Your customer today is in a tough spot when making decisions. If you’re a seller trying to convert new prospects into buyers, you’re feeling the effect.
Having an unprecedented wealth of product information from competing sources vying to be seen as “trusted advisors” has not helped customers make better buying decisions with greater confidence. In fact, it has the opposite effect. As a recent Gartner study points out: “Over half of all B2B buyers reported feeling overwhelmed by the volume of trustworthy information they access.”
Overwhelmed buyers either delay their purchasing decisions or they retreat to what’s safe because they feel they can’t risk making a bad choice. With either of those routes, customers stick with the suppliers they already know. And that’s bad news if you’re not the incumbent in your marketplace.
Your ongoing success in sales hinges on your ability to continually convert new prospects into buyers. That’s why you must position yourself pre-emptively so you can sell like an incumbent…even when you’re not. Here are three ways to make that happen.
1. Leverage your referrals…and move the world.
Archimedes once said (and I’m paraphrasing): give me a big enough lever and I can move the entire world. Referrals are your big lever in today’s marketplace where information is questioned. They tell others the truth about you in ways that you never can on your own. Referrals resonate with buyers because they’re powered by social proof. A happy customer who tells others about their experience has nothing to gain by misleading people. Rather, they’re motivated by the positive effect their good word has on their social status by sharing a solid recommendation with their peers.
Leverage your referrals by including buyers that are seen as influential by your prospective customers. Pay careful attention to complementary services they buy from—such as bankers, accountants, lawyers, and consultants. Next, leverage your network to find more influencers with whom you can do business and earn even more referrals. Don’t just limit your work to obtaining a written blurb. Video testimonials give you an incredible amount of leverage with prospective buyers who are unfamiliar with a new supplier.
2. Be an insider to their association…where it counts.

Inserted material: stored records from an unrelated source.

Neural-network predictions for known or invented materials (not simulated directly)

- cubic HoAs(100) on orthorhombic MoO3(100): ML-r2SCAN+rVV10 with HSE06 band edges (remark: this method failed a lab check; 4f levels left out) Schottky barrier Φn 0.29 eV
- film of MgEr on InP(110): ML-r²SCAN energy per unit interface area -2.15 J/m2
- C13H10Br2O6 (P-1): ML-r2SCAN+rVV10 predicted electronic band gap 2.67 eV
- C11H11N3O6S (Pmm2, orthorhombic): ML-r2SCAN+rVV10 bulk modulus B0 18.2 GPa
- MgZnCo4S8 (F-43m, cubic), temperature: 300: ML-r²SCAN average LTC at 300 K excluding isotope scattering, from r2SCAN Boltzmann transport calculations 21.9 W/m·K
- GeSbF5 (C2/c): ML-r2SCAN+rVV10 (remark: without LO-TO splitting) top zone-centre optical mode 588 cm^-1
- La2NiTiO6 (P21/c, monoclinic), neutral O monovacancy, under oxygen-rich conditions: ML-r2SCAN+U defect formation energy 5.96 eV
- a-Zn0.47Ba0.27Al0.2Zr0.06O1.16: ML-r2SCAN+rVV10 (remark: a learned potential made the glass) energy of formation -2.52 eV per atom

Crystal	Theory	Remark	Separation energy per unit area [J/m^2]
double-layer GaGeSe	ML-r²SCAN+rVV10	this method failed a lab check	0.251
Surrogate-model predictions for known or invented materials (not calculations)

[ML-r2SCAN+rVV10] Ca2N/monolayer phosphorene: unrelaxed work of adhesion = 1.83 J/m²
[ML-r2SCAN with HSE06 band edges] NiP3 on diamond(111) (remark: this method failed a lab check): ΦBn = 4.08 eV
Estimates, from a fitted model

# ML-estimated band gap [eV]; ML-estimated zero-frequency dielectric constant
Na0.2K0.8F | 10.3 5.7
SnTe0.25S0.75 | 0.8 46.3
GaN0.97P0.03 | 3.2 9.9
Cd0.5Mg0.5S | 3.5 7.6
Cd0.9Mg0.1O | 2.7 15.6
SrZrS0.3Se2.7 | 1.4 44.8
La0.08Nd0.92In3S6 | 1.2 22.4
AgBi5S8 | 0.8 60
Tl6CuW2O10 | 2.2 19.0
KCeZnSe3 | 2.3 10.2
Rb2Gd2MgZn2Te7 | 2.0 12.1
SrSiAg2Se4 | 1.6 12.5
MnCuPtSe3 | 0.64 15.8
La6HgGe2Se12.6Te1.4 | 1.7 17.1
GeSe0.8S0.2 | 1.2 22.0
YBrGe4 | 1.0 18.4
Mo9N26 | 1.7 11.2
SiMn2O2 | 2.2 14.2
Cs2LiBiCl6 | 3.5 12.7
Al2GeS3 | 2.4 13.3
LaSrAsO | 1.6 21.5
Bi2Te2O | 0.34 114
BaSiHgSe4 | 2.7 12.3
ScC3N3 | 5.2 6.0
Mn0.97Ge0.03Te | 1.7 21.4
NdRbPt3S8 | 1.4 11.9
Mg3Al3InSb2P4 | 1.3 14.7
Ca1.6Sr0.4PbO4 | 2.8 15.9
NaPS2 | 2.6 10.6
K2Nd2Pt3O10 | 1.7 13.5
ZnAlPS | 2.9 9.3
Ba4MgSe5 (I4/mmm, no. 139) | 3.0 12.3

ML estimates for known or invented materials (not calculations)

Task: estimate the ML-HSE06 result for NiHg₇H₃₂O₈F₃₂ (C2).
Answer: estimated band gap E_g 3.7 eV

Q: What does ML-HSE06 give for Rb₈Li₂Hf₃Se₁₁ (Pc)?
A: The estimated band gap E_g is 3.2 eV.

Values estimated by a neural network for materials that may not exist

crystal  space group  case  functional  remark  result
NASICON-type AgTi<sub>2</sub>P<sub>3</sub>O<sub>12</sub>  -  -  ML-GW (G₀W₀@r2SCAN)  -  estimated lowest direct energy gap with spin–orbit effects 4.53 eV
CsRbZn13Si3Sn4  R-3m  -  ML-r2SCAN  -  vibrational energy at 0 K 24.7 meV/atom
Ni<sub>5</sub>O<sub>5</sub>·H<sub>2</sub>O  P-1  -  ML-r2SCAN+U  -  vibrational Helmholtz free energy at 298 K 81 meV/atom
BaCa<sub>2</sub>Si<sub>3</sub>  P6/mmm  -  ML-r2SCAN  -  imaginary part of the interband dielectric function at 1 eV 11.7
Th<sub>3</sub>Sr<sub>2</sub>BaAs<sub>6</sub>  P3m1  -  ML-r2SCAN+rVV10  -  cohesive energy per atom 5.18 eV per atom
KH<sub>3</sub>Cr<sub>2</sub>O<sub>8</sub>  P2<sub>1</sub>/c  -  ML-r2SCAN shifted to the HSE06 gap  -  direct optical absorption onset E<sub>onset</sub> at 10 μm⁻¹ 4.32 eV
SnFeCuS<sub>4</sub>  I-4  -  ML-r2SCAN  -  magnetization 0.000 T
Mo<sub>3</sub>SrO<sub>10</sub>  P2<sub>1</sub>/c  -  ML-HSE06  -  optical birefringence 0.214
Ca<sub>2</sub>Cs<sub>3</sub>Cl<sub>7</sub>  I4/mmm  -  ML-r2SCAN  -  cohesive energy per atom 3.84 eV per atom
Sr8Mn4SnGe7O4S24  Cm  -  ML-r2SCAN  -  energy change from FM to the most stable non-FM ordering -19 meV per magnetic atom
LiSrGaF6  P-31c  -  ML-r2SCAN  -  ω<sub>max</sub> 588 1/cm
Fe<sub>29</sub>Ta<sub>3</sub>Th<sub>2</sub>Lu<sub>3</sub>  R-3m  -  ML-r2SCAN  -  magnetization 1.476 T
AlKRb<sub>2</sub>H<sub>6</sub>  Fm-3m  -  ML-r2SCAN  -  density-of-states mass m<sub>d</sub>* for holes 3.45 m_e
SnRb<sub>2</sub>F<sub>8</sub>  C2/m  -  ML-r2SCAN+rVV10 and HSE06  -  strongest infrared line wavenumber 581 1/cm
Pt<sub>15</sub>MoAl<sub>4</sub>Sr<sub>3</sub>  P-3m1  -  ML-r2SCAN  -  imaginary part of the interband dielectric function at 2 eV 23.4
KY4TaGeO10  P-1  -  ML-r2SCAN  -  estimated change in band gap per unit volumetric strain 2.64 eV
TiAlSnF9  P-1  -  ML-r2SCAN shifted to the HSE06 gap  -  static electronic birefringence 0.034
Al<sub>2</sub>Mg<sub>2</sub>S<sub>5</sub>  R3m  -  ML-HSE06  -  estimated E<sub>g</sub>^dir 2.74 eV
Mo<sub>2</sub>Sr<sub>3</sub>O<sub>7</sub>  Cc  at a temperature of 300 K  ML-r2SCAN+U  -  c-axis lattice thermal conductivity 2.89 W/(m K)
Li2TiW3O12  R-3m  -  ML-r2SCAN shifted to the HSE06 gap  -  direct optical absorption onset E<sub>onset</sub> at 1 μm⁻¹ 4.11 eV
LaZrF7  P21  -  ML-r2SCAN  -  strongest infrared line wavenumber 491 1/cm
Al<sub>2</sub>Ir<sub>2</sub>MgLa  P-3m1  -  ML-r2SCAN  -  imaginary part of the interband dielectric function at 0.5 eV 41.7
In<sub>3</sub>Zn<sub>4</sub>MgBa<sub>2</sub>  P-4m2  -  ML-r2SCAN  -  imaginary part of the interband dielectric function at 3 eV 13.0
LaScO3  R-3c  at 300 K  ML-r2SCAN  -  κ<sub>ph</sub> with boundary scattering for 100 nm grains 2.41 W/(m K)
Sn<sub>2</sub>Be<sub>2</sub>As<sub>3</sub>P  C2  point defect Ni<sub>Sn</sub>, in the growth environment that most promotes this defect  ML-r2SCAN with HSE06 band edges  further charges may be stable  ΔE<sub>f</sub>(q = 0) with the Fermi energy at the VBM 2.07 eV
HgAlO2  P21/m  at 300 K  ML-r2SCAN+rVV10  -  C<sub>V</sub> 2.47 MJ/(m³ K)
Fr<sub>2</sub>TeO<sub>2</sub>F<sub>4</sub>  C2/m  -  ML-r2SCAN shifted to the HSE06 gap  -  Abbe number V<sub>d</sub> 56.1
Y2Te3  C2/m  -  ML-r2SCAN+D4  -  density 5.39 g/cc
Ba2Mn(AsO4)2  P21/c  -  ML-r2SCAN+U and HSE06  -  largest ω<sub>LO</sub> among the polar modes 891 1/cm
CrFeSr<sub>2</sub>O<sub>5</sub>  P6<sub>3</sub>/mmc  -  ML-r2SCAN+U  -  first-order pressure coefficient of the electronic gap -6 meV/GPa
RhOF  P2<sub>1</sub>  -  ML-r2SCAN  -  electron DOS mass m<sub>de</sub> 4.4 m_e
Ag<sub>3</sub>Tl<sub>2</sub>Ta<sub>5</sub>S<sub>10</sub>  P-31m  -  ML-r2SCAN  -  magnetization M 0.000 μ_B/atom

Output of a DFT surrogate for possibly hypothetical materials (not simulated directly):

MoB₂S₄ in #194 was studied in ML-DFT (r2SCAN), where its electronic contribution to the dielectric constant from r2SCAN equals 8.4.

Ba₂Mg₆CuZn in #225 was studied in ML-DFT (r2SCAN), where its heat of formation equals -0.03 eV/atom.

Within ML-hybrid DFT (HSE06), Mg5SrS6 in C2/m is found to have a predicted bandgap of 3.73 eV.

Within ML-r2SCAN+rVV10, CuAu(101) on BeO(11−20) (wurtzite structure) (remark: this method failed a lab check) is found to have an interface separation energy of 0.59 J/m2.

Within ML-DFT (r2SCAN), Cu₃Ni₄S₈ in #160 is found to have an incompressibility of 103 GPa.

These days, industry associations are red-hot popular. People have a deep need to feel connected to others in business, especially in uncertain times. They share problems they have in common and find solutions to those problems together. The way that top-ranked sellers used to make this work for them was by showing up and investing in a lot of face-to-face time at industry gatherings and offering to be a guest speaker at sectoral conferences. Of course, these are different times now, but being an insider remains just as powerful and necessary as ever. The only thing that’s changed here is the medium you use to make your presence known.
Go online. Look at where your targeted customers are gathering now. That could include LinkedIn groups, professional association forums, social media feeds, or podcasts. Freely give away meaningful insights you have about problems that matter to your buyer. Don’t just promise results. Show them how you have solved a business problem. Do this by sharing compelling case studies and referrals or by writing articles in their association newsletter. Sharing what you know—and doing so generously—is how you earn trust and greater confidence from people who would otherwise never have an opinion about you.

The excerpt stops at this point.